In the discussion about variance scaling and whitening in the PCA module, what F1 score is reported for the face recognition example with 5 people?

SUPPLIED TEXT ->
________________________________________
Discussion:
Variance scaling / whitening now by default in the PCA module and improvement in face recognition problem
(too old to reply)
Olivier Grisel
2010-12-07 20:33:08 UTC
Permalink
Hi all,

I noticed that the PCA module did not divide by S hence the projected
signal still had varying component-wise variances. I have added a
"whiten" boolean parameter to PCA to do just that. whiten is now True
by default. You can set it explicitly to False to get the old
behavior.

I have also updated the hyperparameters of the SVM in the face
recognition module and I know get 0.88 as F1 score on my 5
people-closed-world face recognition example (using 150 eigenfaces
without any fancy alignment)!

https://github.com/scikit-learn/scikit-learn/commit/ea494a0a275a8b5660fd479a6edab5c0127b2fab

Open questions:

- maybe "scale" would be a better name for that parameter?

- the variance of the output is not always 1.0: in the test case I
wrote all outpout components have variance 0.1. Is that a result of
taking only the top n_comp singular values and ignoring the remaining
dimensions? Should we further scale the output to get 1.0 instead?

- fastica is doing whitening using by computing the empirical
covariance matrix and taking the 1 / square root of the eigen vectors.
Wouldn't SVD be better/faster there? Would it make sense to try an
factorize both implementation (pca and fastica whitening), or it is
better like that? If so why?
________________________________________
DATASET EXCERPT ->
our DFT code, with a search for lower electronic states (80 atoms): 60 s on 16 vCPUs (AMD EPYC).", "HSE06-D3(BJ) single point in our DFT code, with a search for lower electronic states (80 atoms): 22 s on one H200.", "ωB97M-V single point in our DFT code, with a search for lower electronic states (80 atoms): 41 s on one H200.", "rev-vdW-DF2 single points on 4 structures in our DFT code, with a search for lower electronic states (84 atoms): 556 s on 16 vCPUs (Intel Xeon).", "RPBE single points on 4 structures in our DFT code, with a search for lower electronic states (84 atoms): 217 s on 16 vCPUs (AMD EPYC).", "HSE06-D3(BJ) single points on 4 structures in our DFT code, with a search for lower electronic states (84 atoms): 78 s on one H100.", "ωB97M-V single points on 4 structures in our DFT code, with a search for lower electronic states (84 atoms): 182 s on one H100.", "r²SCAN+rVV10 force constants by finite differences in our DFT code, 5 runs (80 to 84 atoms): 493 to 1,756 s each on 16 vCPUs (AMD EPYC, AMD EPYC 9755, Intel Xeon).", "r²SCAN+rVV10 force constants by finite differences in our DFT code, 2 runs (2 to 4 atoms): 71 to 86 s each on 8 vCPUs (AMD EPYC, Intel Xeon).", "single points of a molecule or a capped cluster in HSE06-D3(BJ), ωB97M-V, r²SCAN+rVV10, in a triple-zeta basis, in our DFT code, 7 runs (2 to 18 atoms): 5 to 49 s each on 8 vCPUs (AMD EPYC, AMD EPYC 9755).", "CCSD(T) of a molecule or a capped cluster in a triple-zeta basis, with MP2 in a quadruple-zeta one, in our DFT code (14 atoms): 35 s on 16 vCPUs (AMD EPYC).", "CCSD(T) of a molecule or a capped cluster in a triple-zeta basis, with MP2 in a quadruple-zeta one, in our DFT code, 2 runs (2 to 4 atoms): 5 to 15 s each on 8 vCPUs (AMD EPYC, AMD EPYC 9755).", "CCSD(T) of a molecule or a capped cluster in a triple-zeta basis, with MP2 in a quadruple-zeta one, in our DFT code, 4 runs (16 to 18 atoms): 63 to 76 s each on 32 vCPUs (AMD EPYC, AMD EPYC 9755, Intel Xeon)."]}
________________________________________
FINISHED EXERCISE -> 0.88